This was originally going to be a thread reply, then it got a bit out of hand.
Both my mother and paternal grandfather were members of d'oyly carte. My mum loved good pop music and classical, my father loved rock'n'roll.
How could I not -LOVE- music!.
Before opiates ( not fond of the abbreviation )
Fuck. Gotta get this down now.
When I was younger, much younger, I had the voice of an angel. Think Aled Jones + 'Snowman'
I was chosen/forced to represent my primary school at a carol song evening in a big church in my home town. As part of the primary school nativity, I was singing 'Once In Royal David's City' start to finish. Solo, unamplified.
I -filled- that fucking sports hall. Fuck. Tears of self pride at memory. Not just the voice, but the -confidence-. That is what I was. Fuck. I'd have loved that. I'm shaking with tears right now.
-That was the point-.
The start of it all. Right there. This is taking ages to type.
This fucking thread. I'm physically shaking and flooding with tears. I don't understand the emotion. It hurts like fuck but I am so fucking happy.

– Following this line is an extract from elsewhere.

precursor by itself grows at this compound face's rates, though it would soon cover the face, so such growth may be false. The precursor's carbon has no sink in the model's main runs, so any that stays shuts the face, and limits the growth by assumption. A lack of deposition by the precursor alone, or a window's upper end, is therefore no sign that it's stable. In the other limit, if its carbon can also become graphite with no barrier, which may be too easy, the precursor alone first goes on depositing at 425 °C in rev-vdW-DF2. Only bare C atoms and chains become graphite, so any other fragments can jam the face, and delay that by over 100 K. ", "rev-vdW-DF2": 0.0, "r²SCAN+rVV10": 0.0, "optB88-vdW": 0.0, "RPBE": 25.0}, {"member": "CoH(PF3)4", "note": "Any metal from the precursor by itself grows at this compound face's rates, though it would soon cover the face, so such growth may be false. In rev-vdW-DF2 at 350 °C a dose converts or removes nearly all of the main solid in the one layer within reach, so with a deeper reach it might go on.", "rev-vdW-DF2": 0.0, "r²SCAN+rVV10": 0.0, "optB88-vdW": 0.0, "RPBE": 0.0}], "agreement": {"margin": 25.0, "all methods but RPBE": {"on_each_member's_sign": {"agree": 3, "disagree": 0, "too_close_to_tell": 8}, "on_each_pair's_order": {"agree": 24, "disagree": 1, "too_close_to_tell": 30}}, "all methods": {"on_each_member's_sign": {"agree": 0, "disagree": 0, "too_close_to_tell": 11}, "on_each_pair's_order": {"agree": 0, "disagree": 4, "too_close_to_tell": 51}}, "r²SCAN+rVV10 against rev-vdW-DF2": {"on_each_member's_sign": {"agree": 3, "disagree": 0, "too_close_to_tell": 8}, "on_each_pair's_order": {"agree": 24, "disagree": 0, "too_close_to_tell": 31}, "mean_difference": 9.09, "mean_absolute_difference_as_percent_of_the_mean_size": 40.0, "mean_absolute_difference_in_changes_between_members_as_percent_of_their_mean_size": 43.9}, "optB88-vdW against rev-vdW-DF2": {"on_each_member's_sign": {"agree": 3, "disagree": 0, "too_close_to_tell": 8}, "on_each_pair's_order": {"agree": 26, "disagree": 0, "too_close_to_tell": 29}, "mean_difference": -11.4, "mean_absolute_difference_as_percent_of_the_mean_size": 25.0, "mean_absolute_difference_in_changes_between_members_as_percent_of_their_mean_size": 26.8}, "RPBE against rev-vdW-DF2": {"on_each_member's_sign": {"agree": 0, "disagree": 0, "too_close_to_tell": 11}, "on_each_pair's_order": {"agree": 0, "disagree": 3, "too_close_to_tell": 52}, "mean_difference": -38.6, "mean_absolute_difference_as_percent_of_the_mean_size": 115.0, "mean_absolute_difference_in_changes_between_members_as_percent_of_their_mean_size": 117.1}}}]}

0.6808, 0.4952, 0.9339], ["Zr", 0.1578, 0.5505, 0.8227], ["O", 0.1859, 0.8523, 0.6601], ["Zr", 0.0306, 0.1836, 0.8765], ["O", 0.4756, 0.482, 0.6624], ["Zr", 0.7515, 0.6539, 0.8093], ["O", 0.3347, 0.559, 0.711], ["O", 0.873, 0.9897, 0.901], ["Ti", 0.8483, 0.8285, 0.6872], ["N", 0.2525, 0.1204, 0.7188], ["O", 0.3413, 0.9748, 0.8392], ["O", 0.3348, 0.1734, 0.6605], ["Zr", 0.3133, 0.3217, 0.6904], ["O", 0.832, 0.5865, 0.8429], ["N", 0.4174, 0.4031, 0.7349], ["Zr", 0.1469, 0.8588, 0.8158], ["O", 0.0943, 0.6692, 0.7913], ["Ti", 0.1258, 0.9585, 0.742], ["Zr", 0.2712, 0.4808, 0.7572], ["Zr", 0.8536, 0.2593, 0.8145], ["O", 0.9955, 0.7902, 0.9012], ["O", 0.3104, 0.4879, 0.915], ["O", 0.1741, 0.8282, 0.9634], ["Zr", 0.916, 0.2083, 0.7427], ["O", 0.4675, 0.8178, 0.9109], ["Zr", 0.9818, 0.6259, 0.8794], ["O", 0.8161, 0.1547, 0.658], ["Zr", 0.7739, 0.0794, 0.9264], ["O", 0.7778, 0.5658, 0.7703], ["N", 0.0984, 0.0065, 0.8414], ["Zr", 0.3279, 0.3228, 0.9327], ["O", 0.1428, 0.7114, 0.8471], ["O", 0.1363, 0.624, 0.9082], ["O", 0.8359, 0.1771, 0.9651], ["Ti", 0.334, 0.2339, 0.7599], ["O", 0.3318, 0.6696, 0.9617], ["O", 0.3438, 0.175, 0.9625], ["O", 0.8226, 0.0295, 0.7172], ["Zr", 0.6363, 0.3926, 0.8616], ["Zr", 0.4047, 0.8988, 0.7486], ["Ti", 0.6413, 0.2627, 0.7412], ["O", 0.0008, 0.9895, 0.9625], ["O", 0.977, 0.4218, 0.8438], ["Zr", 0.29, 0.8071, 0.9301], ["N", 0.5038, 0.3243, 0.907], ["O", 0.3797, 0.6265, 0.8258], ["O", 0.8642, 0.1054, 0.7827], ["Zr", 0.8811, 0.8457, 0.9307], ["O", 0.2271, 0.8597, 0.7235], ["O", 0.2692, 0.9674, 0.7772], ["Zr", 0.6757, 0.055, 0.6921], ["N", 0.1639, 0.3407, 0.6632], ["Zr", 0.5047, 0.1519, 0.9316], ["O", 0.1117, 0.0898, 0.7698], ["Zr", 0.9557, 0.0085, 0.8079], ["O", 0.9981, 0.5001, 0.6581], ["O", 0.688, 0.4381, 0.7204], ["N", 0.9639, 0.2721, 0.9073], ["O", 0.9535, 0.822, 0.795], ["Ti", 0.3679, 0.3966, 0.8306], ["O", 0.5705, 0.5256, 0.8378], ["O", 0.5267, 0.9628, 0.7903], ["O", 0.33, 0.9932, 0.9076], ["Ti", 0.6157, 0.5504, 0.7423], ["O", 0.4866, 0.9957, 0.9623], ["Zr", 0.9507, 0.5257, 0.762], ["O", 0.498, 0.0108, 0.6596], ["O", 0.364, 0.6976, 0.7665], ["O", 0.792, 0.4692, 0.8974], ["N", 0.5051, 0.2489, 0.7721], ["O", 0.6776, 0.3387, 0.659], ["Zr", 0.1036, 0.4414, 0.9324], ["O", 0.3269, 0.6608, 0.6606], ["O", 0.6658, 0.836, 0.662], ["O", 0.9004, 0.1229, 0.8392], ["Zr", 0.3308, 0.0058, 0.6882], ["O", 0.3119, 0.361, 0.7898], ["N", 0.5081, 0.8447, 0.713], ["Zr", 0.5146, 0.6834, 0.9315], ["O", 0.5784, 0.6343, 0.7769], ["O", 0.1209, 0.3358, 0.7241], ["Ti", 0.5004, 0.7079, 0.6904], ["O", 0.1918, 0.1727, 0.8996], ["O", 0.8346, 0.6638, 0.9621], ["Zr", 0.2751, 0.0811, 0.8704], ["O", 0.971, 0.9717, 0.6609], ["N", 0.8357, 0.6688, 0.6646], ["O", 0.1698, 0.3304, 0.9633], ["N", 0.6739, 0.2541, 0.8343], ["O", 0.9571, 0.8441, 0.7205], ["N", 0.4129, 0.2526, 0.842], ["Zr", 0.8278, 0.487, 0.6852], ["N", 0.7983, 0.3044, 0.7687], ["O", 0.008, 0.5391, 0.7177], ["N", 0.6891, 0.8519, 0.9568]]}, "definitions": "The barrier for holes is the channel's valence edge less the insulator's, and that for electrons is the insulator's conduction edge less the channel's. By our own rule, the glass's valence edge passes over one filled level for every 20 anions, which in oxides usually puts it 0.2 to 0.7 eV under the highest, and with nitrogen can put it further. Its conduction edge passes over up to as many empty levels that are spread over fewer than ten atoms.", "run_times": ["r²SCAN and HSE06 on the channel's crystal (8 atoms): 8 s on 16 vCPUs (Intel Xeon).", "melt, quench and vibrations of the glass with PET-MAD, 6 runs (99 atoms): 643 to 735 s each on 4 vCPUs (Intel Xeon).", "r²SCAN relaxation of the glass in the DFT code, 6 runs (99 atoms): 232 to 720 s each on 16 vCPUs (Intel Xeon).", "levels of the glass in the DFT code, once with HSE06 and twice with dielectric-dependent PBE0, 6 runs (99 atoms): 301 to 683 s each on 16 vCPUs (Intel Xeon).", "melt and quench of the insulator on the channel with PET-MAD, 10 runs (277 atoms): 645 to 2,069 s each on 16 vCPUs (AMD EPYC, Intel Xeon).", "r²SCAN relaxation of the stack in the DFT code, 10 runs (373 atoms): 207 to 551 s each on 16 vCPUs (Intel Xeon)."]}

This is for ex_junkie and a beautiful lady in the USA who hurts as bad as I do.
I am exploding with years of supressed unbridled hatred for -one- fucking moment that cost me my true memory.
I was chosen to sing. The church was fucking huge.
It was fucking packed to the rafters. Local fucking radio.
I was to perform towards the end.
I went to pieces with terror.
Some fucker gave me a 'brave pill'
I felt a little tipsy.
I passed out. It was joked I was so calm because I looked stoned.
It was said I was calm -because he now knows he -can- do it.
I floored them. I was fucking stupendous. Full visual syneasthesia. Best light show -ever- and I made it as I made the soundtrack.
No fucking relatives at all. Just a few kids from school and a few teachers.
I got a standing fucking ovation. The lights were pretty to say the least. Oh!, the colours.
I collapsed on stage, overwhelmed, and started tripping.
I came to at home. Woke up cold, alone, confused and with zero memory. First -ever- bi-polar cycle followed by life-long suppression of my greatest -ever- performance. Enabled by a brave pill.
Fuck. That was the start.
Just spent an hour sobbing my eyes out. Now, I can recover.